He was a man of energy, physical presence, utter charm, genius talent and genius humor. It's very hard to have to give him up and to say goodbye.

When I was a young man, twenty-four years old, in the summer of 1970 (the year of the photo on the cover of this issue), I had the great fortune of meeting Hunter. He came to my office, then in San Francisco, to settle the details of writing an article about his campaign for sheriff in Aspen, Colorado. He was thirty-three, stood six-three, shaved bald, dark glasses, smoking, carrying two six-packs of beer; he sat down, slowly unpacked a leather satchel full of "travel necessities" onto my desk -- mainly hardware, like flashlights, a siren, knives, boxes of cigarettes and filters, whiskey, corkscrews, flares -- and didn't leave for three hours. He was hypnotic, and by the end I was suddenly deep into his campaign.

The record indicates that in 1970 we did "The Battle of Aspen"; in 1971, he wrote about the stirrings of Mexican unrest in East Los Angeles, based in part on a fiery lawyer named Oscar Zeta Acosta, who later that year emerged as Dr. Gonzo in Fear and Loathing in Las Vegas.

In 1972, we began nonstop coverage of the Nixon-McGovern presidential campaign. Hunter took over my life then -- and for many years after that when he was reporting (long nocturnal telephone calls and frequent all-night strategy sessions) and especially when he was writing. He was demanding in his need for time, attention, care, handling and editing. He was relentlessly creative, honest and wickedly funny.

After Fear and Loathing in Las Vegas, everything else he wrote was a full-out siege. Setting up the assignment was easy -- Hunter was pretty much welcome everywhere and had the skills and instincts to run a presidential campaign if he had wanted. But then came the travel arrangements: hotels, tickets, researchers, rental cars. Then, later in the process, finding a place for him to hunker down and write -- the Seal Rock Inn, Key West, Owl Farm, preferably somewhere isolated and with a good bar; flying in IBM Selectric typewriters, with the right typeface, booze, drugs (usually he had this part already done); arranging for a handler-assistant at his end; and then back at Rolling Stone I had to be available to read and edit copy as it came in eight- to ten-page bursts -- via the Xerox telecopier ("the mojo wire"), a primitive fax, which had a stylus that printed onto treated paper (at a rate of seven minutes per page) and smelled. I had to talk to Hunter for hours, then track and organize the various scenes and sections; he usually began writing in the middle, then would back up, or skip around to write what he felt good about at that moment, reporting scenes that might fit somewhere later or spinning out total fantasies ("Insert ZZ" or "midnight screed") that would also find a place -- parts that were flights of genius. Generally the lead was easy, describing the invariably dramatic weather wherever he was writing from. Then a flurry of headlines and chapter headings and the transitions he had to produce on demand to create the flow and logic, and always, sooner or later, the conclusion, which we always called "the Wisdom."
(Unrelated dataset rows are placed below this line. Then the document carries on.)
Simulation summary

DFT (r2SCAN) run on monoclinic ZrPbO4 (P2/c) finished: hole self-trapping energy = 0.498 eV, energy of the self-trapped hole level above the valence band maximum = 1.42 eV
r²SCAN+rVV10 run on cubic ordered Cd0.75Zn0.25S (P-43m) (remark: no self-trapped carrier was found) finished: hole self-trapping energy = 0.00 eV
r²SCAN+rVV10 run on MgCdZn2Se4 (I-42m) (remark: no self-trapped carrier was found) finished: hole self-trapping energy = 0.00 eV
DFT (r2SCAN) run on monoclinic In4Ge2O9HF3 (Pc) finished: hole self-trapping energy = 0.911 eV, energy of the self-trapped hole level above the valence band maximum = 2.24 eV
DFT (r2SCAN) run on monoclinic Al2Cu2SeS3 (C2) (remark: no self-trapped carrier was found) finished: hole self-trapping energy = 0.00 eV
r²SCAN+rVV10 run on trigonal K2SeO3 (P-3) finished: hole self-trapping energy = 0.784 eV, energy of the self-trapped hole level above the valence band maximum = 1.94 eV
r²SCAN+rVV10 run on rhombohedral AlZnAsS (R3m) (remark: no self-trapped carrier was found) finished: hole self-trapping energy = 0.00 eV
DFT (r2SCAN) run on monoclinic Ti3GeO8 (P2/m) finished: hole self-trapping energy = 0.14 eV, energy of the self-trapped hole level above the valence band maximum = 0.90 eV, depth of the self-trapped hole level on O = 0.90 eV
DFT (r2SCAN) run on monoclinic SnZrO4 (P2/c) finished: hole self-trapping energy = 0.73 eV, energy of the self-trapped hole level above the valence band maximum = 1.95 eV, depth of the self-trapped hole level on O = 1.95 eV
DFT (r2SCAN) run on monoclinic Al2Ag2Se3S (C2) (remark: no self-trapped carrier was found) finished: hole self-trapping energy = 0.00 eV
DFT (r2SCAN) run on zinc blende boron phosphide (remark: no self-trapped carrier was found) finished: hole self-trapping energy = 0.00 eV
r²SCAN+rVV10 run on GeS2 (P42/nmc) (remark: no self-trapped carrier was found) finished: hole self-trapping energy = 0.00 eV
DFT (r2SCAN) run on monoclinic Mg3SeS2 (Cc) finished: hole self-trapping energy = 0.31 eV, energy of the self-trapped hole level above the valence band maximum = 0.90 eV
DFT (r2SCAN) run on tetragonal InCu2BSe4 (I-4) (remark: no self-trapped carrier was found) finished: hole self-trapping energy = 0.00 eV
r²SCAN+rVV10 run on tetragonal BeZnSe2 (I-42d) (remark: no self-trapped carrier was found) finished: hole self-trapping energy = 0.00 eV
r²SCAN+rVV10 run on cubic ordered Mg0.25Cd0.75Se (P-43m) (remark: no self-trapped carrier was found) finished: hole self-trapping energy = 0.00 eV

He liked to work against a crisis, and if there wasn't a legitimate one, he made one. We never had a fight about the editing. I never tried to change him or "improve" him, but since I had a pretty deep understanding of his style and his motives, I could tell where he was going and sit at his side and read the map to him. If I didn't personally supervise everything he wrote for ROLLING STONE, he wouldn't finish. It was a bit like being the cornerman for Ali.

The pages would come in, the writing brilliant and high-pitched, scathing, hysterical imagery -- and I'd run out of my office reading it out loud to anyone I could find.

I devoted myself -- and as much space in ROLLING STONE pages as he ever asked for -- gladly and lovingly, with appreciation and gratitude. Editing Hunter required stamina, but I was young, and this was once in a lifetime, and we were both clear on that.